# Task objective
Filter the entries for lines with the word "held".
=======
Relaxed structures: CsRbK4Br6

In CsRbK4Br6, every Br atom was replaced by Cl or I. Each began in the structure of CsRbK4Br6, and the atoms and the lattice relaxed within its symmetry.

CsRbK4Br6 (C2/m), relaxed in HSE06 (VASP):
{"group": "C2/m", "cell": {"a": 25.169, "b": 4.825, "c": 8.366, "beta": 109.4}, "sites": [["Br", "4i", 0.0901, 0.5, 0.2488], ["Br", "4i", 0.0931, 0, 0.7675], ["Br", "4i", 0.2489, 0.5, 0.7458], ["Cs", "2d", 0, 0.5, 0.5], ["K", "4i", 0.1697, 0, 0.5012], ["K", "4i", 0.1719, 0.5, 0.0068], ["Rb", "2a", 0, 0, 0]]}

CsRbK4Br6 (C2/m), relaxed in PBEsol (VASP):
{"group": "C2/m", "cell": {"a": 24.719, "b": 4.738, "c": 8.215, "beta": 109.41}, "sites": [["Br", "4i", 0.0902, 0.5, 0.2487], ["Br", "4i", 0.0933, 0, 0.768], ["Br", "4i", 0.2488, 0.5, 0.7454], ["Cs", "2d", 0, 0.5, 0.5], ["K", "4i", 0.1695, 0, 0.5009], ["K", "4i", 0.1722, 0.5, 0.0072], ["Rb", "2a", 0, 0, 0]]}

CsRbK4Cl6 (C2/m), relaxed in PBEsol (VASP):
{"group": "C2/m", "cell": {"a": 23.601, "b": 4.52, "c": 7.839, "beta": 109.39}, "sites": [["Cl", "4i", 0.0904, 0.5, 0.2486], ["Cl", "4i", 0.0937, 0, 0.7688], ["Cl", "4i", 0.2487, 0.5, 0.7453], ["Cs", "2d", 0, 0.5, 0.5], ["K", "4i", 0.1698, 0, 0.5011], ["K", "4i", 0.1723, 0.5, 0.0074], ["Rb", "2a", 0, 0, 0]]}

CsRbK4Cl6 (C2/m), relaxed in r2SCAN (VASP):
{"group": "C2/m", "cell": {"a": 23.843, "b": 4.553, "c": 7.898, "beta": 109.33}, "sites": [["Cl", "4i", 0.0911, 0.5, 0.2482], ["Cl", "4i", 0.0948, 0, 0.7706], ["Cl", "4i", 0.2486, 0.5, 0.7446], ["Cs", "2d", 0, 0.5, 0.5], ["K", "4i", 0.17, 0, 0.5011], ["K", "4i", 0.173, 0.5, 0.0082], ["Rb", "2a", 0, 0, 0]]}

CsRbK4Cl6 (C2/m), relaxed in LDA (SIESTA):
{"group": "C2/m", "cell": {"a": 22.834, "b": 4.398, "c": 7.622, "beta": 109.48}, "sites": [["Cl", "4i", 0.0912, 0.5, 0.9338], ["Cl", "4i", 0.0946, 0, 0.4186], ["Cl", "4i", 0.2485, 0.5, 0.7526], ["Cs", "2d", 0, 0.5, 0.5], ["K", "4i", 0.1696, 0, 0.8384], ["K", "4i", 0.1731, 0.5, 0.3376], ["Rb", "2a", 0, 0, 0]]}

CsRbK4I6 (C2/m), relaxed in PBEsol (VASP):
{"group": "C2/m", "cell": {"a": 26.383, "b": 5.06, "c": 8.772, "beta": 109.41}, "sites": [["Cs", "2d", 0, 0.5, 0.5], ["I", "4i", 0.0899, 0.5, 0.2487], ["I", "4i", 0.0928, 0, 0.7672], ["I", "4i", 0.2488, 0.5, 0.7454], ["K", "4i", 0.1691, 0, 0.5007], ["K", "4i", 0.1721, 0.5, 0.007], ["Rb", "2a", 0, 0, 0]]}

CsRbK4I6 (C2/m), relaxed in r2SCAN (VASP):
{"group": "C2/m", "cell": {"a": 26.767, "b": 5.123, "c": 8.883, "beta": 109.37}, "sites": [["Cs", "2d", 0, 0.5, 0.5], ["I", "4i", 0.0903, 0.5, 0.2486], ["I", "4i", 0.0934, 0, 0.7683], ["I", "4i", 0.2488, 0.5, 0.7453], ["K", "4i", 0.1693, 0, 0.5009], ["K", "4i", 0.1724, 0.5, 0.0074], ["Rb", "2a", 0, 0, 0]]}

CsRbK4I6 (C2/m), relaxed in LDA (SIESTA):
{"group": "C2/m", "cell": {"a": 25.377, "b": 4.911, "c": 8.49, "beta": 109.46}, "sites": [["Cs", "2d", 0, 0.5, 0.5], ["I", "4i", 0.0907, 0.5, 0.9338], ["I", "4i", 0.0941, 0, 0.4181], ["I", "4i", 0.2485, 0.5, 0.7537], ["K", "4i", 0.1684, 0, 0.8369], ["K", "4i", 0.1734, 0.5, 0.3384], ["Rb", "2a", 0, 0, 0]]}

CsRbK4Cl6 (C2/m), held on the lattice of CsRbK4Br6, relaxed in HSE06 (VASP):
{"group": "C2/m", "cell": {"a": 25.169, "b": 4.825, "c": 8.366, "beta": 109.4}, "sites": [["Cl", "4i", 0.0892, 0.5, 0.2486], ["Cl", "4i", 0.092, 0, 0.7659], ["Cl", "4i", 0.2491, 0.5, 0.7457], ["Cs", "2d", 0, 0.5, 0.5], ["K", "4i", 0.17, 0.5, 0.0049], ["K", "4i", 0.1706, 0, 0.5023], ["Rb", "2a", 0, 0, 0]]}

CsRbK4Cl6 (C2/m), held on the lattice of CsRbK4Br6, relaxed in PBEsol (VASP):
{"group": "C2/m", "cell": {"a": 24.719, "b": 4.738, "c": 8.215, "beta": 109.41}, "sites": [["Cl", "4i", 0.0891, 0.5, 0.2487], ["Cl", "4i", 0.0918, 0, 0.7656], ["Cl", "4i", 0.2491, 0.5, 0.746], ["Cs", "2d", 0, 0.5, 0.5], ["K", "4i", 0.1702, 0.5, 0.005], ["K", "4i", 0.1703, 0, 0.5021], ["Rb", "2a", 0, 0, 0]]}

CsRbK4Cl6 (C2/m), held on the lattice of CsRbK4Br6, relaxed in r2SCAN (VASP):
{"group": "C2/m", "cell": {"a": 25.003, "b": 4.78, "c": 8.29, "beta": 109.35}, "sites": [["Cl", "4i", 0.0899, 0.5, 0.2487], ["Cl", "4i", 0.0931, 0, 0.7675], ["Cl", "4i", 0.2491, 0.5, 0.7459], ["Cs", "2d", 0, 0.5, 0.5], ["K", "4i", 0.1706, 0, 0.5023], ["K", "4i", 0.1709, 0.5, 0.0059], ["Rb", "2a", 0, 0, 0]]}

CsRbK4Cl6 (C2/m), held on the lattice of CsRbK4Br6, relaxed in LDA (SIESTA):
{"group": "C2/m", "cell": {"a": 23.856, "b": 4.605, "c": 7.973, "beta": 109.46}, "sites": [["Cl", "4i", 0.0896, 0.5, 0.9302], ["Cl", "4i", 0.0922, 0, 0.4181], ["Cl", "4i", 0.2491, 0.5, 0.7517], ["Cs", "2d", 0, 0.5, 0.5], ["K", "4i", 0.1699, 0, 0.838], ["K", "4i", 0.1706, 0.5, 0.3359], ["Rb", "2a", 0, 0, 0]]}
=======
# Your solution
CsRbK4Cl6 (C2/m), held on the lattice of CsRbK4Br6, relaxed in HSE06 (VASP):
CsRbK4Cl6 (C2/m), held on the lattice of CsRbK4Br6, relaxed in PBEsol (VASP):
CsRbK4Cl6 (C2/m), held on the lattice of CsRbK4Br6, relaxed in r2SCAN (VASP):
CsRbK4Cl6 (C2/m), held on the lattice of CsRbK4Br6, relaxed in LDA (SIESTA):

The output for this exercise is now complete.